Q. How do you attach the jig'z to the line
A. We use a Homer Rhodes loop knot, but a duo-lock clip or fast snap will definitely work well. The leader we use is Seaguar Fluorocarbon. Monofilament can be used but we do have better results with the Fluorocarbon
Video of How to Tie a Loop Knot
Q. What is a good rod and reel?
A. There are lots of really good reels to use. We prefer a reel with a high drag setting coupled with a good graphite rod to be able to drag them up out of their haunts. Some of these fish will put you and your equipment to the test for sure. It makes all the sense in the world to have what it takes to control these brute fish. Since the end of last season we switched over to the Quantum Smoke Reels, and prior to that we used the Quantum Cabo and Boca reels. The rods we use are Lamiglass Inshore Graphite's and Crowder Rods. You can use what you want it is only a matter of how long you want it to last. We spool the reels with Sufix Braided line and Seaguar 3 ft Fluorocarbon leaders. Shimano also is a good choice of reels. Remember! The big togs will put it to you, so be prepared and your trips will be not only exciting but rewarding as well.
Q. Cost vs Standard jigs?
A. We can and do make jigs that can be used that are in-expensive. The Tidaltails Jig'z are labor intensive to make and If you knew what went into making them you would not even think about it. Just for a quick example. The Craggy Tidaltails Jigs have 4 basic colors and 2 colors that we developed as strain colors, finished with a hard clear top coat. This is what makes the jig what it is and why it works so well!. It is a tedious job to paint and heat treat, it takes a lot of time. Couple that with the fact that we manufacture everything here in the states and are subject to overhead costs , FET taxes, the rising cost of lead and the high cost of doing business in the states, which we all know is ridiculous. But! as mentioned above you could use any of our blackfish jigs when the bite is hot and the tog are committing suicide. But when the fishing is tuff it makes all the sense in the world to use what works best. That would be our Tidaltails "Craggy Colored" Blackfish Jig'z. So to put it simple, it is a labor intensive jig to make but well worth the effort. It is not just a lump of lead with green and orange on it that someone brought in from China or poured in their garage and thru in a toaster oven. It has our passion for black fishing built into everyone and we hope it rubs off on you.

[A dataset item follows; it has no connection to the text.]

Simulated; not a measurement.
{"formula": "Ti3PdAl2", "space_group": "Cmmm", "property": "magnetic ordering temperature, exchange couplings and magnons", "method": {"name": "r²SCAN linear response, with a classical Monte Carlo", "program": "The DFT code and UppASD 6.0.2"}, "notes": ["The spins are turned slightly, with all the electrons free to relax, and the energy is mapped on E = −Σ J e·e over pairs of unit vectors, so a positive J favours parallel spins.", "The response is on a k-mesh of 648 points, with 132 empty bands and a smearing of 0.1 eV.", "The Curie–Weiss temperature is much rougher than an ordering temperature, and can have the wrong sign where couplings compete.", "A coupling's neighbours are the number of such pairs that an atom of its first site has, on average.", "An element's sites are numbered as they come in the structure.", "The remaining notes are on the crystal's structure and ground state.", "r²SCAN can give a metal moments that are too large, or that the real one lacks, and can choose the wrong order."], "caution": "Some of these results are doubtful; see the notes after them.", "values": {"neel_temperature_K": 163, "mean_field_temperature_K": 335, "curie_weiss_temperature_K": 240, "model_keeps_the_order": true, "magnon_bandwidth_meV": 509, "fastest_magnon_speed_km_per_s": 17, "mean_spins_with_what_they_induce_μB": {"Ti1": 0.97, "Ti2": 0.92}, "chief_couplings": [{"pair": "Ti2–Ti2", "distance_Å": 2.73, "neighbours": 2, "spins": "parallel", "J_meV": 22.0}, {"pair": "Ti2–Ti2", "distance_Å": 3.84, "neighbours": 2, "spins": "parallel", "J_meV": -4.4}, {"pair": "Ti2–Ti2", "distance_Å": 4.01, "neighbours": 1, "spins": "parallel", "J_meV": -5.2}, {"pair": "Ti2–Ti2", "distance_Å": 5.55, "neighbours": 2, "spins": "parallel", "J_meV": -5.1}, {"pair": "Ti1–Ti2", "distance_Å": 2.78, "neighbours": 4, "spins": "parallel", "J_meV": 29.7}, {"pair": "Ti1–Ti2", "distance_Å": 3.94, "neighbours": 2, "spins": "parallel", "J_meV": -3.4}, {"pair": "Ti1–Ti2", "distance_Å": 5.02, "neighbours": 8, "spins": "opposed", "J_meV": -1.6}, {"pair": "Ti1–Ti2", "distance_Å": 5.5, "neighbours": 4, "spins": "parallel", "J_meV": -5.7}, {"pair": "Ti1–Ti1", "distance_Å": 3.84, "neighbours": 2, "spins": "parallel", "J_meV": -6.5}]}, "structure": {"cell": {"a": 3.843, "b": 11.884, "c": 4.189}, "sites": [["Ti", "2a", 0, 0, 0], ["Ti", "4i", 0, 0.3315, 0], ["Pd", "2c", 0.5, 0, 0.5], ["Al", "4j", 0, 0.1593, 0.5]], "relaxed_in": "r²SCAN", "starting_structure": "a calculated one from the Alexandria database"}, "ground_state": {"method": "r²SCAN", "program": "dft", "energy_above_hull_meV_per_atom": 1, "magnetic_order": "antiferromagnetic"}, "notes_on_the_results": {"notes": ["In this calculation it is a metal.", "All of one atom's couplings add up to: Ti1 +96.5, Ti2 +81.3 meV. In such a sum each counts as positive where it favours this order. The model fades them out between 7 and 14 Å, and each sum is of the faded ones, though the chief couplings are given whole. In the model, parallel spins lie 12 meV per spin above this order, with the structure held.", "This order isn't quite stable in the model, but cooling it in UppASD finds nothing that is lower by a thousandth of its energy.", "In one direction its order has next to no stiffness, since its layers or chains are hardly coupled or since couplings cancel, and a lone layer or chain of such spins never quite orders. So the Monte Carlo's figure is only an estimate: the temperature at which the order spreads across the finite sample that was simulated, or across one of its layers. Whether and where the real crystal orders would depend on its anisotropy and on quantum fluctuations, which are left out. Couplings that oppose this order cancel 38% of those that favour it. The Monte Carlo's figure is sensitive to errors in that share.", "The magnons are from linear spin-wave theory without anisotropy. The long waves' speed in the slowest direction couldn't be settled. The higher magnons would be broadened by the electrons' spin flips. The model holds these small moments at a fixed size, so its magnons may be far off.", "Moments this small change their size as they turn, which the model leaves out, so the temperatures may be wrong by a factor of two or more."]}, "run_times": {"this_property": ["r²SCAN single point (12 atoms, 96 k-points, spin-polarised, light settings): 13 s on 4 vCPUs (AMD EPYC).", "r²SCAN single point with exchange couplings (12 atoms, 648 k-points, spin-polarised): 77 min on 16 vCPUs (AMD EPYC).", "UppASD, classical Heisenberg Monte Carlo temperature scan with the model's ground state and spin waves (6 spins and 1,046 couplings per cell, supercells of some thousands of spins): 46 s on 16 vCPUs (Intel Xeon).", "Together these used 21 vCPU-hours."]}}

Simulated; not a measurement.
{"formula": "NaSc5Te8", "space_group": "C2/m", "property": "relaxed structure and formation energy", "method": {"name": "r²SCAN+rVV10", "program": "dft"}, "notes": ["A learned potential took the relaxation's first steps, and DFT finished it. No distortion of lower symmetry was looked for, except any that an order of spins or orbitals brings, so the crystal may be unstable against one.", "The values with spin–orbit coupling rest on a further run, with no atom moved. All the others leave it out.", "The hull is built from a list of measured and predicted phases of these elements, in the same method. Most of those were relaxed by a learned potential and then loosely by DFT, which in a few left the potential's cell as it was.", "In our tests the cohesive energies of 22 transition metals missed by 0.4 eV per atom on average, and a compound carries its elements' errors in proportion.", "A label such as Sc1 counts that element's sites, in the structure's order.", "The formation energy is relative to bcc Na, hcp Sc (ferromagnetic in r²SCAN+rVV10, unlike the real metal; the moments lower that metal by about 40 meV per Sc atom) and trigonal Te.", "Our list of phases has no other structure of this formula, so none was compared.", "Without spin–orbit coupling, a narrow gap in r²SCAN+rVV10 of a compound of Sb, Te, Hg or Tl can be too wide as well as too narrow.", "With spin–orbit coupling a gap in r²SCAN+rVV10 is usually too narrow, so it needn't be nearer the real one than the gap without."], "caution": "Some of these results are doubtful; see the notes after them.", "structure": {"cell": {"a": 21.542, "b": 4.133, "c": 10.078, "beta": 105.69}, "sites": [["Na", "2a", 0, 0, 0], ["Sc", "2d", 0, 0.5, 0.5], ["Sc", "4i", 0.1526, 0, 0.4635], ["Sc", "4i", 0.2063, 0, 0.8441], ["Te", "4i", 0.0771, 0, 0.6611], ["Te", "4i", 0.2641, 0, 0.3477], ["Te", "4i", 0.3365, 0, 0.0037], ["Te", "4i", 0.423, 0, 0.7043]], "relaxed_in": "r²SCAN+rVV10", "before_relaxation": {"source": "a guess, made by putting other elements into another crystal's structure, and relaxing or resizing it with learned potentials", "space_group": "C2/m", "cell": {"a": 21.759, "b": 4.161, "c": 10.167, "beta": 106.31}, "sites": [["Na", "2a", 0, 0, 0], ["Sc", "2d", 0, 0.5, 0.5], ["Sc", "4i", 0.1528, 0, 0.4605], ["Sc", "4i", 0.2067, 0, 0.8427], ["Te", "4i", 0.0781, 0, 0.6564], ["Te", "4i", 0.2642, 0, 0.3491], ["Te", "4i", 0.3359, 0, 0.0069], ["Te", "4i", 0.424, 0, 0.705]]}}, "values": {"formation_energy_eV_per_atom": -1.385, "energy_above_hull_meV_per_atom": 47, "cohesive_energy_eV_per_atom": 4.4, "band_gap_eV": 0.54, "gap_is_direct": false, "least_direct_gap_eV": 0.73, "density_g_per_cm3": 4.88, "volume_Å3_per_atom": 30.85, "magnetic_order": "none", "formation_energy_with_spin_orbit_eV_per_atom": -1.377, "band_gap_with_spin_orbit_eV": 0.33, "least_direct_gap_with_spin_orbit_eV": 0.53, "dimensions_of_bonding": 3, "is_polar": false, "nearest_neighbours_Å": {"Sc–Te": 2.83, "Na–Te": 3.64}, "neighbours": {"Na": "10 Te (4 at 3.64, 4 at 4.09 and 2 at 4.18 Å) and 2 Na at 4.13 Å", "Sc1": "6 Te (4 at 2.86 and 2 at 2.97 Å) [ScTe₆ octahedron]", "Sc2": "6 Te at 2.88 to 3.04 Å and 1 Sc at 3.70 Å [ScTe₆ octahedron, angles 81 to 99°]", "Sc3": "6 Te at 2.83 to 3.01 Å and 1 Sc at 3.70 Å [ScTe₆ octahedron, angles 86 to 96°]", "Te1": "4 Sc (2 at 2.86 and 2 at 2.89 Å) and 1 Na at 4.18 Å", "Te2": "5 Sc (1 at 2.94, 2 at 3.01 and 2 at 3.04 Å)", "Te3": "3 Sc (1 at 2.83 and 2 at 2.87 Å) and 2 Na at 4.09 Å", "Te4": "3 Sc (2 at 2.88 and 1 at 2.97 Å) and 2 Na at 3.64 Å"}, "lowest_mixture_of_other_formulas": [{"formula": "Sc2Te3", "space_group": "Fddd", "share_of_atoms": 0.714, "formation_energy_eV_per_atom": -1.442, "structure_is_from": "the Materials Project"}, {"formula": "NaScTe2", "space_group": "R-3m", "share_of_atoms": 0.286, "formation_energy_eV_per_atom": -1.409, "structure_is_by_analogy": true}], "energy_above_that_mixture_meV_per_atom": 47}, "notes_on_the_results": {"notes": ["With a gap as narrow as this crystal's, r²SCAN+rVV10 can put the wrong valley lowest, as it does in Ge.", "Through its 10 Te, Na shares faces with 2 Na and 2 Sc, edges with 6 Sc, and corners with 14 Sc. Through its 6 Te, Sc1 shares edges with 4 Na and 6 Sc, and corners with 4 Sc (Sc–Te–Sc 132°). Through its 6 Te, Sc2 shares a face with 1 Sc, edges with 1 Na and 6 Sc, and corners with 3 Na and 4 Sc (Sc–Te–Sc 126 to 132°). Through its 6 Te, Sc3 shares faces with 1 Na and 1 Sc, edges with 4 Sc, and corners with 4 Na and 6 Sc (Sc–Te–Sc 126 to 132°).", "The relaxed crystal is itself among the listed phases, one built by analogy with a form of RbSc₅Te₈.", "No moments survive from a start with parallel spins.", "The band gap is indirect, from Γ to the zone-boundary point k = (1, 0, 0). The least direct gap lies at a point near k = (0.18, 0, −0.02). Here k is in the reciprocal axes of the conventional cell."], "on_the_method": {"known_error": "On compounds with a large volume per atom in our tests, it missed measured formation enthalpies by 0.06 eV per atom and volumes by 1.7% on average. Its competing phases and elements may have used any of our builds. Put on one zero, their energies agreed within 0.13 meV per atom in nine of ten, but about one magnetic run in fifty ended in another state."}}, "run_times": {"relaxation_and_ground_state": ["The learned potential PET-MAD, first guess at the structure, which DFT may not use (14 atoms): 7 s on 4 vCPUs (AMD EPYC).", "r²SCAN+rVV10 single point, 2 runs (14 atoms): 18 s (36 k-points) and 23 s (24 k-points, spin-polarised) on 4 vCPUs (Intel Xeon).", "r²SCAN+rVV10 single point (14 atoms, 120 k-points): 43 s on 16 vCPUs (Intel Xeon).", "r²SCAN+rVV10 relaxation, 2 runs (14 atoms): 14 s (96 k-points, 2 steps) and 17 s (60 k-points, 6 steps) on 16 vCPUs (Intel Xeon).", "r²SCAN+rVV10 single point with band energies, 3 runs (14 atoms, 60 k-points): from 8 s (bands at 10 k-points) to 23 s (bands at 96 k-points) on 16 vCPUs (Intel Xeon), summing to 39 s.", "r²SCAN+rVV10+SOC single point with band energies, 2 runs (14 atoms, 36 k-points): 24 s (with a search for the band edges over many further k-points) and 25 s (bands at 11 k-points) on 16 vCPUs (Intel Xeon).", "Together these used 46 vCPU-minutes."]}}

Q. Is Tidaltails the first to use jigs for blackfish.
A. Not at all. There a re a few anglers that have been using jigs for years. On of them was a friend from Mamaroneck named Warren. That is when I first saw jigs being used for tog. But using some of the jigs on the market had inherent problems in the way they fished and we did lose a lot of jig's, which is why I wanted to make it better with less of a loss. So the answer is a NO we are not the first to use jigs for blackfish. But we are the first jig designed specifically to use for blackfish that has revolutionized black fishing forever and made it more of a sport that takes place inshore.

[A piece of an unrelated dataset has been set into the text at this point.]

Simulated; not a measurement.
{"formula": "CoNi5", "space_group": "Cmmm", "property": "relaxed structure and formation energy", "method": {"name": "r²SCAN", "program": "dft", "known_error": "On magnetic metals in our tests, it missed measured formation enthalpies by 0.08 eV per atom and volumes by 2% on average. Its competing phases and elements may have used one too. Put on one zero, their energies agreed within 0.13 meV per atom in nine of ten, but about one magnetic run in fifty ended in another state."}, "notes": ["A learned potential took the relaxation's first steps, and DFT finished it. No distortion of lower symmetry was looked for, except any that an order of spins or orbitals brings, so the crystal may be unstable against one.", "The hull is built from a list of measured and predicted phases of these elements, in the same method. Most of those were relaxed by a learned potential and then loosely by DFT, which in a few left the potential's cell as it was.", "In our tests the cohesive energies of 22 transition metals missed by 0.4 eV per atom on average, and a compound carries its elements' errors in proportion.", "The states at the Fermi level are averaged over about 0.1 eV.", "A label such as Ni1 counts that element's sites, in the structure's order.", "The formation energy is relative to ferromagnetic fcc Co (lower in r²SCAN than its usual form) and ferromagnetic fcc Ni.", "r²SCAN puts the magnetic metals Cr, Fe and Co too low in energy beside many of their compounds, so one that has been made can seem unstable, most of all where that element is among its competing phases. In our tests, the formation energies of CoSb, Co₂P, Zr₂Co, HfCo₂, FeGe, FeSi and Cr₃Si lay about 0.1 to 0.2 eV per atom above measured ones, but those of Pt's alloys with Cr or Fe (CrPt₃, FePt, FePt₃ and Fe₃Pt) lay about as far below.", "r²SCAN can give a metal moments that are too large, or that the real one lacks, and can choose the wrong order."], "caution": "Some of these results are doubtful; see the notes after them.", "values": {"formation_energy_eV_per_atom": 0.002, "energy_above_hull_meV_per_atom": 11, "cohesive_energy_eV_per_atom": 4.66, "band_gap_eV": 0.0, "states_at_fermi_level_per_eV_per_atom": 0.95, "unenhanced_sommerfeld_coefficient_mJ_per_K2_per_mol_of_atoms": 2.24, "density_g_per_cm3": 9.24, "volume_Å3_per_atom": 10.56, "magnetic_order": "ferromagnetic", "kind_of_order_is_decided_in_this_method": true, "net_moment_μB_per_formula_unit": 5.61, "dimensions_of_bonding": 3, "is_polar": false, "nearest_neighbours_Å": {"Co–Ni": 2.45, "Ni–Ni": 2.45}, "neighbours": {"Co": "12 Ni (4 at 2.45 and 8 at 2.46 Å) [cuboctahedron]", "Ni1": "8 Ni (4 at 2.45 and 4 at 2.47 Å) and 4 Co at 2.46 Å [cuboctahedron]", "Ni2": "10 Ni at 2.45 to 2.49 Å and 2 Co at 2.45 Å [cuboctahedron]", "Ni3": "10 Ni (6 at 2.46 and 4 at 2.47 Å) and 2 Co at 2.46 Å [cuboctahedron]"}, "shortest_distances_of_other_pairs_Å": {"Co–Co": 3.47}, "lowest_mixture_of_other_formulas": [{"formula": "CoNi8", "space_group": "I4/mmm", "share_of_atoms": 0.857, "formation_energy_eV_per_atom": -0.007, "structure_is_from": "Alexandria"}, {"formula": "CoNi", "space_group": "Pmma", "share_of_atoms": 0.143, "formation_energy_eV_per_atom": -0.024, "structure_is_from": "our own calculations"}], "energy_above_that_mixture_meV_per_atom": 11}, "structure": {"cell": {"a": 3.487, "b": 10.456, "c": 3.474}, "sites": [["Co", "2a", 0, 0, 0], ["Ni", "2c", 0.5, 0, 0.5], ["Ni", "4i", 0, 0.3353, 0], ["Ni", "4j", 0, 0.1668, 0.5]], "relaxed_in": "r²SCAN", "before_relaxation": {"source": "a calculated one from the Alexandria database", "space_group": "Cmmm", "cell": {"a": 3.505, "b": 10.558, "c": 3.526}, "sites": [["Co", "2a", 0, 0, 0], ["Ni", "2c", 0.5, 0, 0.5], ["Ni", "4i", 0, 0.3353, 0], ["Ni", "4j", 0, 0.1663, 0.5]]}}, "notes_on_the_results": {"notes": ["Another structure of this formula, one from Alexandria in space group P4/mmm, lies 5 meV per atom below the crystal, which counts as a tie, and has nearly the same volume."]}, "run_times": {"relaxation_and_ground_state": ["The learned potential PET-OMat, first guess at the structure, which DFT may not use (6 atoms): 7 s on 4 vCPUs (Intel Xeon).", "r²SCAN single point, 8 runs: from 13 s (6 atoms, 672 k-points, light settings) to 59 s (6 atoms, 1,344 k-points, spin-polarised) on 4 vCPUs (AMD EPYC), summing to 3.7 min.", "r²SCAN single point, 7 runs (12 atoms, spin-polarised): from 14 s (384 k-points, light settings) to 62 s (378 k-points, light settings) on 16 vCPUs (AMD EPYC), summing to 3.1 min.", "r²SCAN relaxation, 4 runs (spin-polarised): from 13 s (6 atoms, 576 k-points, 5 steps) to 32 s (12 atoms, 288 k-points, 6 steps) on 16 vCPUs (AMD EPYC), summing to 86 s.", "r²SCAN single point, with its SCF unconverged, 3 runs (spin-polarised, light settings): from 2.8 min (6 atoms, 672 k-points) to 3.5 min (12 atoms, 336 k-points) on 4 vCPUs (AMD EPYC), summing to 9.5 min.", "r²SCAN single point, 10 runs (spin-polarised, light settings): from 29 s (12 atoms, 384 k-points) to 3.9 min (12 atoms, 378 k-points) on 16 vCPUs (AMD EPYC), summing to 17 min.", "r²SCAN single point, 9 runs (spin-polarised, light settings): from 67 s (6 atoms, 672 k-points) to 95 s (12 atoms, 336 k-points) on 4 vCPUs (AMD EPYC), summing to 11 min.", "r²SCAN single point with band energies (6 atoms, 1,344 k-points, bands at 532 k-points, spin-polarised): 25 s on 16 vCPUs (AMD EPYC).", "Together these used 7.6 vCPU-hours."]}}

NOTE/Heavier Jig'z: Just to keep it honest! We have had many requests for a heavier jig for deeper water, and they can be used in most cases, We use them in the deeper faster moving water. A stout rod and conventional reel will always be needed. But it was not made to take the place of the traditional hook and sinker for deep wrecks, reefs and late fall black fishing, be selective were you use it. . But! If the bottom allows the use of the jig, then go for it. Especially with our high hook rig. It could be allot of fun. If more than 4 ounces is needed. It's safe to say you should go
with hook and sinker. The jigs can be used in many situations but was not intended to replace
the conventional means of black fishing. Fin Strike makes many rigs and hooks for this type of black fishing.